Silvery Lupine, a native species
When it comes to plants that need extra help with our soil, be prepared to either grow them in containers or use soil amendments. Plants that need acidic soil, for example, should be grown in containers. This allows you to keep them in purely acidic soil without having to worry about any surrounding native soil, which is alkaline here, changing the pH over time and killing your plants. If you have to grow them in the ground though, understand that you’ll be fighting a constant battle against the native soil no matter how much acidic soil you add. There’s just so much more of the native soil, and it’s being constantly naturally replenished compared to the bagged acidic soil you might add to an in-ground planting. It’s certainly not impossible, but it’s work. Whether it’s worth it is up to you to decide, just keep in mind that this is not something that can be changed.

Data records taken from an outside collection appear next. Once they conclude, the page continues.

Calculated properties

Formula; Space group; Case; Method; Remark; Substitution energy [eV]
MgIrGe; P4/nmm, No. 129; substitutional copper impurity at the iridium site (Cu_{Ir}), 1 in 8; HSE06; -; 1.64
Ta5NbRh2; P-4m2, No. 115; substitutional titanium impurity at the niobium site (Ti_{Nb}), 1 in 4; TM; doubtful: it includes the strain energy of another functional's geometry; -0.29
LiNbO3-type zinc metatitanate; R3c, No. 161; substitutional cadmium impurity at the zinc site (Cd_{Zn}), 1 in 8; r2SCAN+rVV10; -; 0.89
epsilon-indium(III) sulfide; -; substitutional platinum impurity at the indium site (Pt_{In}), 1 in 12; HSE06; doubtful: it includes the strain energy of another functional's geometry; 1.86
InGa5PAs5; Pm, No. 6; substitutional aluminum impurity at the gallium site (Al_{Ga}) (site 4 of 5), 1 in 10; PET-OMat-S+D3(BJ) (machine-learned potential); -; -0.24
Rh5Sn3; Cmmm, No. 65; substitutional gallium impurity at the tin site (Ga_{Sn}) (8-fold site), 1 in 12; HSE06; -; -0.32
GaB2P2Sb; P3m1; Si substituting for P (next to 3 B and 1 Ga), 1 in 8; GAM; -; 0.25
Sc3In3Ga2N8; C2/m, No. 12; substitutional carbon impurity at the nitrogen site (C_{N}) (site 5 of 5), 1 in 24; HSE06; doubtful: it includes the strain energy of another functional's geometry; 3.55
KNaLaNbO5; P4/nmm, No. 129; substitutional tin impurity at the niobium site (Sn_{Nb}), 1 in 4; HSE06; -; 7.74
Ca3WN3; P63/m, No. 176; substitutional oxygen impurity at the nitrogen site (O_{N}), 1 in 12; r2SCAN+rVV10; doubtful: it includes the strain energy of another functional's geometry; -2.02
Ni8AgCu4Sn3; Pmmm, No. 47; substitutional cobalt impurity at the nickel site (Co_{Ni}) (next to 2 Ag, 4 Cu, 4 Ni and 2 Sn), 1 in 16; PBEsol; -; 0.54
Sc5FeZn4; P4/mmm, No. 123; substitutional aluminum impurity at the zinc site (Al_{Zn}) (next to 8 Sc and 6 Zn), 1 in 16; r2SCAN+rVV10; -; -0.14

First-principles data

crystal & symmetry & system & functional & distance between Li and its nearest neighbor P in the -1 charge state [Å] & magnitude of the Li displacement from its lattice site for defect charge -1 [Å] & distance between Li and its nearest neighbor P in the -2 charge state [Å] & magnitude of the Li displacement from its lattice site for defect charge -2 [Å] \\
\hline
cubic indium phosphide & No. 216 & lithium on the indium site & HSE & 2.42 & 0.07 & 2.41 & 0.10 \\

For plants that need more nutrients but are otherwise fine with the conditions of our native soil, make sure you’re giving them the correct type and amount of fertilizer at the right time for their growing cycle, and consider using soil amendments like mulch or Soil Building Conditioner to help add additional organic nutrients while locking in what’s there to begin with. It may take a few extra steps for deserts to help support life, whether you’re growing here in the Great Basin or dust is being transported across the ocean to grow plants elsewhere, but deserts are far from lifeless!